A friend of mine was telling me about his friend, M. In late December, there was raid by the sheriff's department at M neighbor's home (nothing to do with M whatsoever) but they gained access to the sides/ yard of the neighbor's house by 1) cutting the lock on M's gate and 2) opening, and leaving open, M's gate, which is leads to the driveway and yard. This is caught on surveillance video from M's house. Following the lock cutting and gate opening, M's dog is on seen on tape walking right outside the yard and wandering off. I watched the video myself, and this is exactly what happened.

M's dog is GONE and he and his family is devastated. M had NO idea that the sheriff was coming and had nothing to do with the raid. M was in the wrong, for sure, for having the dog outside unattended, but it is also unclear if they were home at the time with the door open, or if the dog was outside while they were gone. 
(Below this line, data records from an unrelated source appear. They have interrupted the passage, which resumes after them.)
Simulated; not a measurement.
{"formula": "Sc2MgPd2", "space_group": "P4/mbm", "property": "Bader charges", "method": {"name": "r²SCAN, with Bader's analysis of the density", "program": "our DFT code", "known_error": "In our tests on over 100 crystals, our DFT code's and VASP's mean charges of an element differed by 0.01 e in the median, and by about 0.3 e at most, in perchlorates, where our DFT code's match a calculation with all the electrons."}, "notes": ["A Bader charge is not an oxidation state: in a salt it's usually smaller, and in an alloy it also counts how the atoms share the space.", "Our own script averages the atoms' charges, and gives any maximum of the density on a bond between two like atoms of a non-metal or metalloid to those atoms.", "Electrons between the atoms, as in an electride, count as an atom's unless the density has a maximum there."], "values": {"mean_charges_e": {"Sc": 1.56, "Mg": 1.26, "Pd": -2.19}, "mean_basin_volumes_Å3": {"Sc": 11.7, "Mg": 9.7, "Pd": 31.3}}, "structure": {"cell": {"a": 7.503, "c": 3.401}, "sites": [["Sc", "4g", 0.162, 0.662, 0], ["Mg", "2b", 0, 0, 0.5], ["Pd", "4h", 0.3643, 0.8643, 0.5]], "relaxed_in": "r²SCAN", "starting_structure": "a calculated one, made by putting other elements into a structure from the Materials Project or the Crystallography Open Database and relaxing it with the learned potential PET-OMat"}, "ground_state": {"method": "r²SCAN", "program": "our DFT code", "energy_above_hull_meV_per_atom": 0, "magnetic_order": "none"}, "run_times": {"this_property": ["Our DFT code, r²SCAN single point with Bader charges (10 atoms, 450 k-points): 21 s on 4 vCPUs (AMD EPYC)."]}}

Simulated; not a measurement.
{"formula": "Ca2AgSn5", "space_group": "I-42m", "property": "Mössbauer parameters", "of": {"nucleus": "119Sn"}, "method": {"name": "r²SCAN", "program": "dft", "known_error": "In our tests its isomer shifts missed 27 measured ones by 0.12 mm/s on average, and its splittings were typically a quarter off, and too large for tin(II)."}, "notes": ["The parameters are for atoms at rest. Velocities are for the γ ray of 23.87 keV. The splitting has the sign of eQVzz, for the excited level's tabulated quadrupole moment Q of −132 mb (Stone, IAEA, INDC(NDS)-0833, 2021). A site's number counts its element's sites in the structure's order.", "The isomer shift is against CaSnO₃ or SnO₂, from the density at the nucleus by a straight line that is fitted to the measured shifts of 27 sites. How well it ranks similar crystals hasn't been tested.", "Spin–orbit coupling is left out, which can move the gradients at and beside Sn. In our tests it moved some heavy elements' by next to nothing, and Bi's in Bi₂Se₃ by over half.", "The remaining notes are on the crystal's structure and ground state.", "r²SCAN puts grey tin, the reference for Sn, about 0.1 eV per atom too far below white tin, the metal (against the real difference in Mehl et al., arXiv:2010.07168). So a metal's formation energy can be about 0.1 eV too high for each Sn atom, as our fit to measured intermetallics also finds, with a wide scatter. That changes its energy above the hull only where elemental Sn is a competing phase."], "structure": {"cell": {"a": 6.849, "c": 8.907}, "sites": [["Ca", "4c", 0, 0.5, 0], ["Ag", "2a", 0, 0, 0], ["Sn", "2b", 0, 0, 0.5], ["Sn", "8i", 0.1989, 0.1989, 0.2448]], "relaxed_in": "r²SCAN", "starting_structure": "a calculated one from the Alexandria database"}, "values": {"sites": {"Sn1": {"isomer_shift_mm_per_s": 2.22, "quadrupole_splitting_mm_per_s": -0.07, "Vzz_1e21_V_per_m2": 0.82, "asymmetry": 0.0, "Vzz_axis": "along c"}, "Sn2": {"isomer_shift_mm_per_s": 2.5, "quadrupole_splitting_mm_per_s": -1.32, "Vzz_1e21_V_per_m2": 15.9, "asymmetry": 0.13, "Vzz_axis": "at 59° to its shortest bond (to Ag)"}}, "mean_isomer_shift_mm_per_s": 2.45}, "ground_state": {"method": "r²SCAN", "program": "dft", "energy_above_hull_meV_per_atom": 87, "magnetic_order": "none"}, "notes_on_the_results": {"notes": ["By Löwdin's projections, Sn1's valence shell holds 1.43 s and 2.65 p electrons, of which the p orbital along the axis of Vzz holds 0.83 electrons, and the two across it 0.91 each on average; Sn2's valence shell holds 1.59 s and 2.71 p electrons, of which the p orbital along the axis of Vzz holds 0.74 electrons, and the two across it 0.99 each on average. These counts move charge from anions to cations, so they compare only between sites with like neighbours, and to about 0.03 electron. In our tests such counts followed large changes of a gradient, but not always those of about 10%. In a few test crystals an s electron was worth about +3.6 mm/s of shift, and a p electron −0.4.", "The remaining notes are on the crystal's structure and ground state.", "The crystal's relaxation began in space group Fmm2 with 8 atoms in the primitive cell, and ended within 0.03 Å of the higher symmetry of space group I-42m."]}, "run_times": {"this_property": ["r²SCAN single point with electric field gradients, 2 runs (8 atoms): 10 s (10×10×10 k-mesh) and 50 s (2,025 k-points) on 16 vCPUs.", "r²SCAN single point (8 atoms, 432 k-points): 72 s on 4 vCPUs (Intel Xeon).", "Together these used 21 vCPU-minutes."]}}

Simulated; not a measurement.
{"formula": "Sc2IrPtGa4", "space_group": "Amm2", "property": "plasma frequency and Fermi velocity", "method": {"name": "r²SCAN", "program": "The DFT code and BoltzTraP2 26.3.1", "known_error": "In our tests on 28 metals, its plasma frequencies missed the measured ones by 13% in the median and were mostly too high, most of all in the magnets Fe and FeSn, at 1.7 and 2.6 times the measured."}, "notes": ["BoltzTraP2 interpolated the bands from 684 irreducible k-points. The sums over the Fermi surface are at 300 K, without spin–orbit coupling. The plasma frequency is Drude's, unscreened. All electrons are taken to have one mean free path λ, which isn't calculated. Correlations that make electrons heavier are left out."], "values": {"plasma_frequency_eV": 4.43, "rms_fermi_velocity_1e5_m_per_s": 5.08, "resistivity_times_mean_free_path_1e-16_ohm_m2": 13.6, "lowest_plasma_frequency_eV": 3.84, "highest_plasma_frequency_eV": 5.13, "resistivity_times_mean_free_path_along_best_axis_1e-16_ohm_m2": 10.3, "resistivity_times_mean_free_path_along_worst_axis_1e-16_ohm_m2": 17.8}, "structure": {"cell": {"a": 6.586, "b": 4.2, "c": 9.714}, "sites": [["Sc", "2a", 0, 0, 0], ["Sc", "2b", 0.5, 0, 0.167], ["Ir", "2a", 0, 0, 0.2878], ["Pt", "2b", 0.5, 0, 0.879], ["Ga", "4c", 0.1989, 0, 0.7133], ["Ga", "4c", 0.2985, 0, 0.4522]], "relaxed_in": "r²SCAN", "starting_structure": "a calculated one from the Open Quantum Materials Database"}, "ground_state": {"method": "r²SCAN", "program": "dft", "energy_above_hull_meV_per_atom": 12, "magnetic_order": "none"}, "notes_on_the_results": {"notes": ["The plasma frequency is 5.13 eV along b, 4.21 along c and 3.84 along a, with a root mean square of 4.43. On their own k-mesh, these sums have 0.49 states per eV and atom at the Fermi level.", "The resistivity times λ is 10.3 × 10⁻¹⁶ Ω m² along b, 15.0 along c and 17.8 along a, with a harmonic mean of 13.6."]}, "run_times": {"this_property": ["r²SCAN single point with band energies (8 atoms, 320 k-points, bands at 108 k-points): 26 s on 4 vCPUs (AMD EPYC).", "r²SCAN single point with band energies, 4 runs (8 atoms, 320 k-points): from 13 s (bands at 264 k-points) to 24 s (bands at 684 k-points) on 16 vCPUs (AMD EPYC), summing to 74 s.", "BoltzTraP2, band interpolation and Boltzmann transport, 3 runs (8 atoms, 6 bands): from 6 s (264 irreducible k-points) to 9 s (684 irreducible k-points) on 4 vCPUs (AMD EPYC), summing to 22 s.", "Together these used 23 vCPU-minutes."]}}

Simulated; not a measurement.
{"formula": "Sr3AsN", "space_group": "Pnma", "property": "electric field gradients and quadrupole couplings", "method": {"name": "r²SCAN+rVV10", "program": "our DFT code", "known_error": "In our tests on 74 crystals, 83 quadrupole couplings of various elements lay typically 10% from the measured ones, and within 25% four times in five, though small ones can be far off."}, "notes": ["The gradients are for atoms at rest. Vzz is the tensor's principal value of largest size. A coupling is the size of eQVzz/h, for the isotope's tabulated quadrupole moment Q (Stone, IAEA, INDC(NDS)-0833, 2021). A site's number counts its element's sites in the structure's order.", "The remaining notes are on the crystal's structure and ground state.", "The gap in r²SCAN+rVV10 is typically 20 to 30% too narrow, by our tests."], "caution": "Some of these results are doubtful; see the notes after them.", "structure": {"cell": {"a": 7.204, "b": 10.139, "c": 7.126}, "sites": [["Sr", "4c", 0.0159, 0.25, 0.0636], ["Sr", "8d", 0.21, 0.0336, 0.7096], ["As", "4c", 0.4642, 0.25, 0.9929], ["N", "4a", 0, 0, 0]], "relaxed_in": "r²SCAN+rVV10", "starting_structure": "a calculated one from the Open Quantum Materials Database"}, "values": {"sites": {"Sr1": {"Vzz_1e21_V_per_m2": -19.1, "asymmetry": 0.21, "isotope": "87Sr", "quadrupole_coupling_size_MHz": 141, "highest_NQR_line_MHz": 23.4}, "Sr2": {"Vzz_1e21_V_per_m2": -17.9, "asymmetry": 0.03, "isotope": "87Sr", "quadrupole_coupling_size_MHz": 132, "highest_NQR_line_MHz": 22.0}, "As": {"Vzz_1e21_V_per_m2": 3.18, "asymmetry": 0.89, "Vzz_axis": "at 82° to its shortest bond (to Sr)", "isotope": "75As", "quadrupole_coupling_size_MHz": 23.9, "highest_NQR_line_MHz": 13.4}, "N": {"Vzz_1e21_V_per_m2": 0.45, "asymmetry": 0.78, "isotope": "14N", "quadrupole_coupling_size_MHz": 0.221, "highest_NQR_line_MHz": 0.209}}}, "ground_state": {"method": "r²SCAN+rVV10", "program": "our DFT code", "energy_above_hull_meV_per_atom": 0, "magnetic_order": "none"}, "notes_on_the_results": {"notes": ["By Löwdin's projections, As's p orbital along the axis of Vzz holds 1.32 electrons, and the two across it 1.35 each on average. These counts move charge from anions to cations, so they compare only between sites with like neighbours, and to about 0.03 electron. In our tests an imbalance of under 0.2 electron followed the gradient poorly.", "Where the asymmetry is near 1, Vzz's sign and axis say little.", "The remaining notes are on the crystal's structure and ground state.", "An estimate puts this formula's other structure higher. It rests on a stored DFT result in VASP's r²SCAN+rVV10, shifted by a fit to the scale of our DFT code's r²SCAN+rVV10. Only the shift depends on a structure that a learned potential relaxed."]}, "run_times": {"this_property": ["Our DFT code, r²SCAN+rVV10 single point with electric field gradients (20 atoms, 90 k-points): 13 s on 16 vCPUs (AMD EPYC).", "Our DFT code, r²SCAN+rVV10 single point (20 atoms, 90 k-points): 19 s on 16 vCPUs (AMD EPYC).", "Together these used 8.5 vCPU-minutes."]}}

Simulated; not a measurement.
{"formula": "K2NaMnF6", "space_group": "I4/mmm", "property": "electric field gradients and quadrupole couplings", "method": {"name": "r²SCAN+U (U = 1.7 eV on Mn)", "program": "dft", "known_error": "In our tests on 74 crystals, none a known magnet or with a U, 83 quadrupole couplings lay typically 10% from the measured ones, but small ones can be far off, and in four salts with nearly degenerate d orbitals Fe's Mössbauer splittings were mostly 1.6 to 3 times too large."}, "notes": ["The gradients are for atoms at rest. Vzz is the tensor's principal value of largest size. A coupling is the size of eQVzz/h, for the isotope's tabulated quadrupole moment Q (Stone, IAEA, INDC(NDS)-0833, 2021). A site's number counts its element's sites in the structure's order.", "The gradients are those of the magnetic state, whose order, uneven filling of the orbitals or slight distortion can give a site a gradient or an asymmetry that the structure's symmetry forbids. Where it makes a site's atoms differ, the largest is given. An NQR line leaves out the hyperfine field of that order, which would split it.", "The remaining notes are on the crystal's structure and ground state.", "In our tests on five chlorides and bromides, the gap in r²SCAN with a U was up to 1.5 eV too narrow. We have tested no fluoride, whose gap may be several eV too narrow.", "r²SCAN+U can choose the wrong magnetic order, or give one to a crystal that really has none."], "caution": "The crystal's structure or ground state is in some doubt; see the notes after the results.", "values": {"sites": {"K": {"Vzz_1e21_V_per_m2": 0.69, "asymmetry": 0.0, "isotope": "39K", "quadrupole_coupling_size_MHz": 1.0, "highest_NQR_line_MHz": 0.501}, "Na": {"Vzz_1e21_V_per_m2": -0.61, "asymmetry": 0.0, "Vzz_axis": "along c (towards a neighbouring F)", "isotope": "23Na", "quadrupole_coupling_size_MHz": 1.54, "highest_NQR_line_MHz": 0.771}, "Mn": {"Vzz_1e21_V_per_m2": -9.13, "asymmetry": 0.0, "isotope": "55Mn", "quadrupole_coupling_size_MHz": 72.8, "highest_NQR_line_MHz": 21.8}, "F1": {"Vzz_1e21_V_per_m2": 3.47, "asymmetry": 0.0}, "F2": {"Vzz_1e21_V_per_m2": 8.97, "asymmetry": 0.04}}}, "structure": {"cell": {"a": 5.76, "c": 8.576}, "sites": [["K", "4d", 0, 0.5, 0.25], ["Na", "2a", 0, 0, 0], ["Mn", "2b", 0, 0, 0.5], ["F", "4e", 0, 0, 0.2573], ["F", "8h", 0.2712, 0.2712, 0]], "relaxed_in": "r²SCAN+U (U = 1.7 eV on Mn)", "starting_structure": "a calculated one from the Materials Project"}, "ground_state": {"method": "r²SCAN+U", "program": "dft", "energy_above_hull_meV_per_atom": 0, "magnetic_order": "ferromagnetic", "kind_of_order_is_decided_in_this_method": false}, "notes_on_the_results": {"notes": ["The remaining notes are on the crystal's structure and ground state.", "The magnetic order is undecided, since the lowest states are too close to rank with confidence.", "The gap depends on the order: in r²SCAN+U and on the same k-points, another state, with opposed spins and no net moment, has a gap that is 0.17 eV wider.", "The electrons with a U may settle in several states, and this is the lowest that a search found in this cell."]}, "run_times": {"this_property": ["r²SCAN+U single point with electric field gradients (10 atoms, 432 k-points, spin-polarised): 26 s on 4 vCPUs (AMD EPYC)."]}}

M called the sheriff, who, especially when confronted with the video, fully admitted that they let the dog out and they are responsible for it. So they asked M "how much he wants" for his dog. M was flabbergasted and said this is is PET who was 8 years old and he has raised this whole time. Sheriff said, "Oh well, we can give you a check for $500, but that's our limit." M is super upset and doesn't know what to do.

What would YOU do?? 

[IMG]http://i40.tinypic.com/ab19id.jpg[/IMG]

Re: WWYD? - pets and police

  • I am so sorry for your friend.  :(  The only thing I can think of is to seek legal counsel to find out what, if any, options he has at restitution. 

    image. "Wanna go for a run, Momma?"
  • Wow that is horrible. You would have thought they could have called/knocked on the door or used a piece of rope to tie the dog up. Possibly a lawyer could help them? I mean that was trespassing as they probably only had a warrent for the neighbor's house.
  • GBCKGBCK member
    Ancient Membership Combo Breaker

    honestly, I'd ask the police what they're willing to do to help FIND the dog--not $, time, effort, legwork.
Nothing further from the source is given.